Houman Barekat

Folk-tale redux

Fiona Mozley’s debut novel is an old-fashioned portrayal of gender privilege and agrarian thuggery

issue 16 September 2017

Daniel and his big sister, Cathy, do not go to school. They live with their father, a gargantuan former prizefighter, eking out an autarkic existence as squatters on land belonging to the unscrupulous Mr Price; on a typical day they are engaged in woodwork, plucking mallards or tickling trout. Price’s personal fiefdom operates outside the law of the land, with violent henchmen enforcing his will. The children’s father had once worked as a fixer for him before turning renegade, rallying Price’s exploited workers and tenants into collective action to improve their lot. Price’s vendetta against him is pursued with icy determination across the pages of Fiona Mozley’s debut novel: ‘He must return to the fold. I used to own that man’s muscles, and I owned his mind.’

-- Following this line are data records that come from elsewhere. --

ωB97M-V//ωB97X-D3(BJ) gives gaseous RhF(CO)3 (name: tricarbonylfluororhodium) a root-mean-square radius of the extra electron's orbital in the relaxed anion of 2.1 Å.

B2GP-PLYP-D3(BJ)//ωB97X-D3(BJ) gives gaseous GaMe(NMe2)2 (name: bis(dimethylamido)(methyl)gallium) a vertical ionization energy of 7.45 eV.

optB88-vdW//r2SCAN+rVV10 predicts that the reaction C3H9Si* + H2O → C3H10OSi + H* at a full inhibitor layer of (dimethylamino)trimethylsilane (bound by SiMe3(NMe2) + H* → SiC3H9* + C2H7N; 3.9 per nm²) on amorphous Ta2O5 with 4.7 OH/nm² (in-plane cell area 1.27 nm²) (remark: r2SCAN+rVV10 missed its lab check on layers' densities and losses; a higher saddle may lie on the way; one patch of a glass that a learned potential made; the slab has a lower form) has an activation barrier (from the adsorbed state) of 1.78 eV and a transition-state energy (relative to the separated reactants) of 1.04 eV.

r2SCAN meta-GGA gives wurtzite-structure ZnO (ε = +2% (biaxial), (0001) film, collective wurtzite-to-wurtzite inversion via the layered-hexagonal geometry) (remark: not checked against measurements) a switching barrier of 154.7 meV per formula unit.

PBE0-D3(BJ) predicts that the gas-phase reaction AlMe2(OSiH3) → AlMe(OSiH3) + Me (remark: not checked against measurements) has a bond dissociation enthalpy at 298 K of 333.2 kJ/mol and a reaction entropy at 298 K and 1 bar of 130 J/(mol K).

r2SCAN + spin-orbit coupling gives Pd2Si (space group P-62m, #189) (remark: not checked against measurements) a Fermi surface area summed over both spins of 16.3 Å⁻², a mean Fermi velocity of 7.66 ×10⁵ m/s and a density of states at the Fermi level of 0.193 states/(eV atom).

DFT (PBEsol) gives the hcp Ru(0001) / melt-quenched TiN (thickness ≈ 5 Å) / hcp Ru(0001) trilayer (lowest total energy among 3 small samples, stack order bottom → top, close-packed rows aligned parallel) (remark: the same calculation in r2SCAN missed its lab check; a learned potential made the glass; the film has reacted with the leads) a rigid work of separation (at the weakest rigid cut) of 4.55 J/m², a relaxed work of separation (at the weakest rigid cut) of 3.55 J/m², a rigid work of separation (between the lower Ru and the TiN) of 4.55 J/m² and a rigid work of separation (between the TiN and the upper Ru) of 4.95 J/m².

HSE06 hybrid DFT predicts that an O vacancy next to Nb on the Hf site (VO–NbHf) in baddeleyite-type HfO2 (O site, CN = 4 (Hf), d_avg = 2.20 Å, M = 2 μB (q = -1), 1 μB (q = -2)) (remark: the host also self-traps holes; such values missed their lab check) has an emission width at 0 K (hole capture at charge -2) of 0.48 eV.

HSE06 on r2SCAN geometries predicts that an In atom (neighbours O at 2.05, 2.07, 2.11 and 2.12 Å; nearest metal Zn at 2.95 Å; 2.16 Å from the defect) at an O vacancy (charge +1; the missing O was bonded to 3 In; nearest metals In at 2.1 Å, In at 2.2 Å, In at 2.6 Å, In at 3.3 Å and Zn at 3.5 Å) in amorphous In-Ga-Zn oxide (In:Ga:Zn = 2:1:2) (remark: not checked against measurements; a learned potential made the glass; this method's Ga and In couplings were 30 to 70% too small in two measured radicals; the isotropic part lacks core polarization; this form is never the stable one in HSE06) has an isotropic ¹¹⁵In hyperfine coupling of 435 MHz, a principal ¹¹⁵In hyperfine value (smallest in size) of 417 MHz, a principal ¹¹⁵In hyperfine value (middle in size) of 418 MHz and a principal ¹¹⁵In hyperfine value (largest in size) of 470 MHz.

DD-r2SCAN gives an interstitial H atom next to Mg on the Ga site (H(i)–Mg(Ga)) in monoclinic Ga2O3 (global-minimum configuration found for each charge state) (remark: not checked against measurements) a relaxation volume (charge +1, Fermi level at the valence band top) of 5.8 Å³ and a relaxation volume (charge +1, Fermi level at the conduction band bottom) of 13.0 Å³.

optB88-vdW//rev-vdW-DF2 gives Si(CH3)(OH)(a) → SiCH3(a) + OH(a) on the tungsten (110) surface (remark: not checked against measurements) a reaction energy (each species adsorbed separately) of -0.68 eV.

r2SCAN+rVV10//rev-vdW-DF2 gives the reaction CH3C(CH2)C(CH2)(CH3)O* → dmbd* + O* on Ru(0001) (dmbd: 2,3-dimethylbutadiene) (remark: the same calculation in rev-vdW-DF2 missed its lab check) an activation barrier from the adsorbed reactant of 0.41 eV.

DFT results

According to LAK on r²SCAN geometries, an O atom (bonded to 2 In, 1 Ga and 1 Zn; 3.91 Å from the defect) at an O vacancy (charge +2; the missing O was bonded to 1 In and 2 Ga; nearest metals Ga at 1.9 Å, Ga at 2.2 Å, In at 2.3 Å, Zn at 2.8 Å and Zn at 2.9 Å) in amorphous InGaZnO4 (remark: such values missed their lab check; a learned potential made the glass) has a ¹⁷O quadrupole coupling C_Q (eQV_zz/h) of 4.64 MHz.
At the HSE06 on r²SCAN geometries level, an O atom (bonded to 2 In, 1 Ga and 1 Zn at 1.93 to 2.27 Å) in In-Ga-Zn oxide (amorphous, 1:2:1 metal atomic ratio) (defect-free quenched configuration #2) (remark: such values missed their lab check; a learned potential made the glass) shows a ¹⁷O quadrupole coupling C_Q (eQV_zz/h) of -2.00 MHz.
According to LAK on r²SCAN geometries, an O atom (bonded to 1 In and 3 Zn at 1.94 to 2.17 Å) in amorphous indium-zinc oxide (1:5 In:Zn) (defect-free quenched configuration #2) (remark: such values missed their lab check; a learned potential made the glass) has a ¹⁷O quadrupole coupling C_Q (eQV_zz/h) of -1.04 MHz.
At the r2SCAN level, an O atom (bonded to 3 In and 1 Zn; 2.60 Å from the defect) at an O vacancy holding two H (charge +2; as one H on metal and a hydroxyl; the missing O was bonded to 3 In and 1 Zn; nearest metals Zn at 1.9 Å, In at 2.1 Å, In at 2.2 Å, In at 2.4 Å and In at 3.6 Å) in amorphous In-Ga-Zn oxide (In:Ga:Zn = 4:1:1) (remark: such values missed their lab check; a learned potential made the glass) shows a ¹⁷O quadrupole coupling C_Q (eQV_zz/h) of 4.40 MHz and an electric field gradient asymmetry parameter of 0.45.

Elmet casts a clear nod to Leveller radicalism, but its salient feature is its pointed portrayal of gender privilege. The tone is set in an early chapter, when Cathy briefly disrupts a boys’ football game. Having caused a scene by entering the field against their wishes, she decides against taking part: ‘Even if she played, and even if she played well, it would always be their game.’

The story is narrated by Daniel, but Cathy is its undisputed heroine. Daniel is diffident and effete, whereas his sister, preternaturally strong despite her slender appearance, has inherited their father’s steeliness. Harassed and roughed up by Price’s entitled sons, her fearless resilience forms the moral centre of this tautly written folk-tale redux.

The backdrop is a tableau of agrarian subculture, where traveller lads on dirt bikes use ferrets to hunt rabbits, and labourers let off steam in a black economy of illicit fights, angling and horse-racing. The milieu’s carny charm is tempered by the ever-present menace of thuggery.